Monday, August 03, 2009

idols and memorabilia

You can tell a lot about a person or people by who their heroes are; by who and what they memorialize.

I stopped in a Taco Bell in Louisiana the other day, and a few Saints and LSU jerseys were framed on the wall. A local sports team's trophy sat on a shelf. That marks a culture that's long been free of war (at home) and other great struggles, allowing them to focus on entertainment.

In San Antonio, one restaurant has pictures of Pancho Villa and Santa Anna. The salute to old enemies of Texas is especially striking because nobody thinks much of it, marking a culture with strong ties to Mexico.

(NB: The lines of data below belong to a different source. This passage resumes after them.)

* Sr₂TeCl₂ [R3̄m, No. 166]: vdW-DF-cx minimum optical phonon frequency ω_min at the Γ point (imaginary modes negative) 72.68 cm-1
* calcium zinc bismuth antimonide (CaZnBiSb) [I4/mmm, No. 139]: PET-OMat-S (machine-learned potential) minimum optical phonon frequency ω_min at the Γ point (imaginary modes negative) 15.28 cm-1
* Pd-Mn compound Pd₄Mn₅ [Immm, No. 71]: r2SCAN (remark: not the ground state; doubtful: it relaxed to a cell whose proportions differ from the given one's by over 8%) minimum optical phonon frequency ω_min at the Γ point (imaginary modes negative) 26.95 cm-1
* Ti-Ru-Pt compound TiRu₂Pt [P4/mmm, No. 123]: PET-OMat-S (machine-learned potential) minimum optical phonon frequency ω_min at the Γ point (imaginary modes negative) 108.5 cm-1
* tantalum iridium oxide (Ta₂IrO₆) [P3̄m1, No. 164]: HSE06 minimum optical phonon frequency ω_min at the Γ point (imaginary modes negative) 79.65 cm-1
* NbTa2VC3 [R3m]: PET-OMat-S (machine-learned potential) minimum optical phonon frequency ω_min at the Γ point (imaginary modes negative) 72.65 cm-1
* Rb2FeSe2O6 [R-3m]: PBEsol minimum optical phonon frequency ω_min at the Γ point (imaginary modes negative) 68.33 cm-1
* indium bromide (InBr) [Cmcm, No. 63]: PET-OMAD-S+D3(BJ) (machine-learned potential) minimum optical phonon frequency ω_min at the Γ point (imaginary modes negative) 25.21 cm-1
* PdScNS [P4/mmm, No. 123]: PET-OMat-S (machine-learned potential) minimum optical phonon frequency ω_min at the Γ point (imaginary modes negative) -103.1 cm-1
* Ag-Cu compound AgCu₅ [P2/m, No. 10]: PBEsol minimum optical phonon frequency ω_min at the Γ point (imaginary modes negative) 73.77 cm-1
* Sr₃Sb₂O₈ [R3̄m, No. 166]: PBEsol minimum optical phonon frequency ω_min at the Γ point (imaginary modes negative) -113.1 cm-1, average high-frequency dielectric constant 3.735, long-wavelength index of refraction (isotropic average) 1.933, optical anisotropy Δn (n_e − n_o) 0.015
* AlZnAsSe [R3m, No. 160]: PBEsol minimum optical phonon frequency ω_min at the Γ point (imaginary modes negative) 60.62 cm-1
* Hf-Ru-In compound HfRuIn₅ [P4/mmm, No. 123]: PBEsol minimum optical phonon frequency ω_min at the Γ point (imaginary modes negative) 78.76 cm-1
* orthorhombic AlKO₂, -1.6% biaxial strain in the (001) plane: r2SCAN minimum optical phonon frequency ω_min at the Γ point (imaginary modes negative) 37.75 cm-1, average high-frequency dielectric constant 2.603, long-wavelength index of refraction (isotropic average) 1.613 [measured: unstrained AlKO2 (Pbca): refractive index 1.603 (at 589 nm)]
* CoRh [P4/nmm]: MACE-MPA-0 (machine-learned potential) minimum optical phonon frequency ω_min at the Γ point (imaginary modes negative) 126.8 cm-1
* Ag3PSe4 [P-43m]: MACE-MPA-0 (machine-learned potential) minimum optical phonon frequency ω_min at the Γ point (imaginary modes negative) 11.62 cm-1
* Ni-Ag compound Ni₇Ag₄ [C2/m, No. 12]: SevenNet-l3i5 (machine-learned potential) minimum optical phonon frequency ω_min at the Γ point (imaginary modes negative) 49.52 cm-1
* SnCs₂ClBr₅ [I4mm, No. 107]: PET-OMat-S (machine-learned potential) minimum optical phonon frequency ω_min at the Γ point (imaginary modes negative) 18.35 cm-1
* chromium iron zinc nitride (CrFe₂ZnN) [P4/mmm, No. 123]: SevenNet-0 (machine-learned potential) minimum optical phonon frequency ω_min at the Γ point (imaginary modes negative) -108.3 cm-1
* ordered Hf₀.₇₅Zr₀.₂₅O₂ [R3̄m, No. 166]: MACE-MPA-0+D3(BJ) (machine-learned potential) minimum optical phonon frequency ω_min at the Γ point (imaginary modes negative) 78.03 cm-1
* Ti-W-Ga compound TiW₂Ga₃ [Cmmm, No. 65]: PBEsol minimum optical phonon frequency ω_min at the Γ point (imaginary modes negative) -28.63 cm-1
* HfW3N2 [P4mm]: PET-OMat-S (machine-learned potential) minimum optical phonon frequency ω_min at the Γ point (imaginary modes negative) 99.86 cm-1
* Co-Fe-Pt-Ni compound Co₂Fe₂PtNi₃ [I4mm, No. 107]: PBEsol minimum optical phonon frequency ω_min at the Γ point (imaginary modes negative) 119.5 cm-1
* ZrCa₂S₂Se₂ [I4/mmm, No. 139]: PET-OMat-S (machine-learned potential) minimum optical phonon frequency ω_min at the Γ point (imaginary modes negative) -72.45 cm-1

Another Texas town used to have a bar with a fantastically long rifle hung on the wall, and letters beneath it saying, "This here rifle once killed thirty mescans in one shot." It symbolized a people's pride in winning their independence in battle over a century ago, even though that independence had long since passed.

Some cities have statues of warriors. Others have statues of poets, philosophers, or politicians. Some choose to celebrate history over a thousand years old, while others focus on the recent.

Some persons hang pictures of relatives and ancestors. Some exhibit love for their parents or grandparents culture, rather than their own. Others fill their homes with glimpses of distant lands because they'd rather be anywhere than home.

More could be done in games to define settings and characters through objects.